_Document section_
=== Section Start ===

Vide order dated 12.04.2012, the appeal was dismissed. Thereafter, the

respondent/NHAI filed an appeal before the Income Tax Appellate Tribunal.

6. Vide order dated 12.09.2013, the learned ITAT has allowed the appeal by

holding that it is not a fit case for holding that the assessee deductor is in default

under Section 201(1) nor for interest under Section 201(1A) of the Act and set

aside the order passed by the Assessing Officer as well as CIT. Hence, these

appeals before this Court.

7. Vide order dated 26.06.2014, these appeals were admitted on the

following substantial questions of law:-

“1. Whether on the facts and in the circumstances of the case, the ITAT

was justified in law in holding that the assessee could not be held to be

assessee in default u/s 201(1) ? and 201(1A) of the Act and thereby

granting the relief?

2. Whether, on the facts and in the circumstances of the case, the ITAT

was justified in law in deleting the interest levied u/s 201(1A) of the

Act, while failing to appreciate that the deductor cannot consider the

assessment status of the deductee unless and until a certificate u/s 197

of the Act is granted by the Assessing Officer ?”

8. We have heard learned counsel for the parties.

9. Shri Siddharth Sharma, Advocate, submits that the sole issue, which

requires consideration, is whether the benefit and effect of the certificate dated

30.06.2008 is liable to be given from the date of issuance of the certificate or for

6 ITA-32-2014NEUTRAL CITATION NO. 2026:MPHC-JBP:18033

the entire assessment year. Learned counsel submits that the ITAT has committed

a serious error of law, while appreciating the order passed by the learned A.O. and

CIT, as both the Authorities have categorically held that the effect of the said

certificate under Section 197(1) can only be given prospectively and not

retrospectively. The respondent/assessee was in default on the date of deduction of

tax, because the deductor had to deduct the tax irrespective of the income, in the

absence of any valid certificate of lower deduction/no deduction.

=== Section End ===

_Work instruction_
Decide whether each of these statements agrees with the text on the income tax appeals, answering yes or no and quoting the deciding words exactly: (a) the ITAT allowed the appeal by an order dated 12.09.2013; (b) the ITAT left the order of the Assessing Officer in place; (c) Shri Siddharth Sharma submits that both Authorities held that the effect of the certificate under Section 197(1) can be given retrospectively.

_Supplied data_
=== Section Start ===

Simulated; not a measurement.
{"formula": "WNiRhPt", "space_group": "I-4m2", "property": "orbital make-up of the electronic states", "method": {"name": "r²SCAN, with Löwdin's projections of the states", "program": "our DFT code", "known_error": "In our tests on 61 crystals, our DFT code and VASP agreed within 0.05 eV on a centre and 1 point on a share nine times in ten, but another choice of orbitals often changes a share by 10 to 60% of itself, and typically moves a centre by 0.1 eV, or by 0.3 for an early metal's d and 0.7 for a metal's p."}, "notes": ["Our DFT code projects the states on free atoms' orbitals, made orthogonal by Löwdin's method, and our own script averages over energy, so counts and shares are approximate.", "A shell's centre is the mean energy of the middle 80% of its filled states, over all its element's atoms, and its marks are the means around their 10% and 90% points. Its count includes its share of the bonds, so a formally empty shell has one too.", "Energies are from the Fermi level, and states are counted down to −12 eV, or −17 for W 5d. A shell may have gaps between its marks, so its centre is a mean and needn't be a level. Weight in a distant band can pull a mark far out, and the centre too.", "Densities of states are of both spins, and are converged to about 5%, except beside narrow peaks and in dips. Those at the Fermi level are averaged over about 0.1 eV, so beside a steep edge they take in its tail.", "The rest of the states lies in shells that aren't named, such as most elements' outer s, or in no orbital, as between the atoms. Most metals' empty p shells aren't projected on, so their neighbours' counts and shares take in part of that weight.", "These states are calculated without spin–orbit coupling, which would split Pt 5d and W 5d."], "values": {"filled_shells": {"W 5d": {"electrons_per_atom": 4.8, "centre_eV": -3.6, "lower_mark_eV": -6.3, "upper_mark_eV": -0.9}, "Ni 3d": {"electrons_per_atom": 8.8, "centre_eV": -1.77, "lower_mark_eV": -3.9, "upper_mark_eV": -0.5}, "Rh 4d": {"electrons_per_atom": 8.2, "centre_eV": -3.3, "lower_mark_eV": -6.0, "upper_mark_eV": -1.0}, "Pt 5d": {"electrons_per_atom": 8.8, "centre_eV": -4.56, "lower_mark_eV": -6.3, "upper_mark_eV": -1.6}}, "states_at_the_fermi_level_per_eV_per_atom": 0.55, "mean_states_per_eV_per_atom_in_ranges_from_the_fermi_level": {"−1.5 to 0 eV": 1.16, "−0.3 to 0 eV": 0.7, "0 to 0.3 eV": 0.57, "0 to 1.5 eV": 0.75}, "shares_at_the_fermi_level_percent": {"W 5d": 30, "Ni 3d": 29, "Rh 4d": 20, "Pt 5d": 12, "the rest": 10}, "states_at_the_fermi_level_per_eV_per_atom_of_its_element": {"W 5d": 0.65, "Ni 3d": 0.64, "Rh 4d": 0.43, "Pt 5d": 0.26}}, "structure": {"cell": {"a": 3.809, "c": 7.551}, "sites": [["W", "2a", 0, 0, 0], ["Ni", "2b", 0, 0, 0.5], ["Rh", "2c", 0, 0.5, 0.25], ["Pt", "2d", 0, 0.5, 0.75]], "relaxed_in": "r²SCAN", "starting_structure": "a calculated one from the Alexandria database"}, "ground_state": {"method": "r²SCAN", "program": "our DFT code", "energy_above_hull_meV_per_atom": 0, "magnetic_order": "none"}, "notes_on_the_results": {"notes": ["Within 1.5 eV of the Fermi level the density of states, per eV and atom and averaged over about 0.1 eV, is highest (1.52) at the lower end of that range. Within 1.5 eV of the Fermi level it is lowest (0.55) at the Fermi level."]}, "run_times": {"this_property": ["Our DFT code, r²SCAN single point with density of states (4 atoms, 10×10×10 k-mesh, 19×19×19 k-mesh for the density of states): 60 s on 4 vCPUs (AMD EPYC)."]}}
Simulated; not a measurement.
{"formula": "Pd4Cu3Ga2", "space_group": "P-3m1", "property": "optical response and colour of a metal", "method": {"name": "r²SCAN", "program": "dft", "known_error": "In our tests on 21 metals, its reflectance near 633 nm missed the measured one by 4 percentage points in the median, but by 19 to 28 in copper, TiN and AuAl₂, and in an earlier test by 38 in VN."}, "notes": ["The spectrum is that of independent particles, without local fields or spin–orbit coupling. The free electrons' damping isn't calculated, but taken as 0.1 eV. The transitions between bands are smeared by 0.1 eV, and their lifetimes, which would smooth peaks and dips, are left out.", "A reflectance is a flat surface's at normal incidence, and the colour is that of its mirror reflection in daylight. They and ε are means over polarisations. The film is free-standing and has that mean ε, and the sunlight is AM1.5G. The sphere is far smaller than the wavelength, and a value for a range is a mean over photon energy.", "r²SCAN puts the filled d bands of Cu too high, so any transitions from them begin too low, in a true metal by some tenths of an eV.", "The lowest plasmon is taken as the first energy at which ε₁ rises through zero with an ε₂ under 2, or under 5 if that zero is sharp. The strongest peak of energy loss can lie far higher. Over 8 eV ε₁ often grazes zero, so the plasmon can be many eV wide, and another zero could have counted. Its energy hasn't been tested against measurement."], "values": {"unscreened_plasma_energy_of_free_electrons_eV": 5.99, "least_unscreened_plasma_energy_over_polarisations_eV": 3.99, "polarisation_of_plasmon_and_onset": "across c", "lowest_plasmon_eV": 12.9, "interband_onset_eV": null, "reflectance_percent": {"450 nm": 50, "550 nm": 59, "633 nm": 66, "650 nm": 67}, "permittivity_at_633_nm": {"ε1": -9.5, "ε2": 11}, "interband_ε2": {"0.5 eV": 57, "0.75 eV": 49, "1 eV": 44, "1.25 eV": 28, "1.5 eV": 16, "2 eV": 11, "3 eV": 7.1, "5 eV": 6.5}, "plasmonic_quality_−ε1/ε2_at_633_nm": 0.83, "colour_CIELAB": {"L*": 82, "a*": 1, "b*": 9, "C*": 9}, "sunlight_absorbed_by_an_opaque_piece_percent": 31, "daylight_through_a_10_nm_film_percent": 36, "width_of_hyperbolic_range_eV": 0.0, "absorption_of_a_small_sphere_in_water_um2_per_um3": {"400 to 700 nm": 27, "700 to 1350 nm": 3.7}, "mean_interband_ε2_from_800_to_2500_nm": 39}, "structure": {"cell": {"a": 4.207, "c": 7.92}, "sites": [["Pd", "2c", 0, 0, 0.3246], ["Pd", "2d", "1/3", "2/3", 0.1112], ["Cu", "1a", 0, 0, 0], ["Cu", "2d", "1/3", "2/3", 0.4631], ["Ga", "2d", "1/3", "2/3", 0.7774]], "relaxed_in": "r²SCAN", "starting_structure": "a calculated one from the Alexandria database"}, "ground_state": {"method": "r²SCAN", "program": "dft", "energy_above_hull_meV_per_atom": 25, "magnetic_order": "none"}, "notes_on_the_results": {"notes": ["The free electrons' plasma energy is 5.99 eV (6.8 across c and 4.0 along c). The plasmon is given for light polarised across c, where the crystal conducts best. That polarisation's ε₁ first rises through zero at 4.16 eV, but with an ε₂ of 6.2 that is too damped to count as a plasmon. The lowest zero that is sharp, or has little loss, is the plasmon at 12.90 eV.", "For light polarised across c, the ε₂ of the transitions between bands is already over 1 at 0.3 eV, the lowest energy that is looked at, so no onset is given. A clear window, in which it stays under 1 just above the plasmon, is looked for only where the plasmon lies under 5 eV.", "The absorption of a small sphere of it in water has no strong, clear peak between 0.5 and 5 eV, but rises to 56 μm² per μm³ by 5 eV. The sphere's plasmon needs ε₁ near −3.5 and a small ε₂.", "From 5.34 eV to 6.42 eV, ε₁ is negative for one polarisation and positive for another, and that is the widest of several such stretches. But to count as hyperbolic it has to be larger in size than ε₂ in both, and no such range is 0.05 eV wide. Within that stretch it comes nearest at 5.84 eV, where ε is −0.55 + 5.5i across c and 0.78 + 5.6i along c."]}, "run_times": {"this_property": ["r²SCAN single point with independent-particle optics (9 atoms, 576 k-points, 138 bands, k·p interpolation between the k-points): 96 s on 4 vCPUs (AMD EPYC)."]}}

=== Section End ===

_Reply to the exercise_
(a) Yes: "Vide order dated 12.09.2013, the learned ITAT has allowed the appeal".
(b) No: "set aside the order passed by the Assessing Officer as well as CIT".
(c) No: "can only be given prospectively and not retrospectively".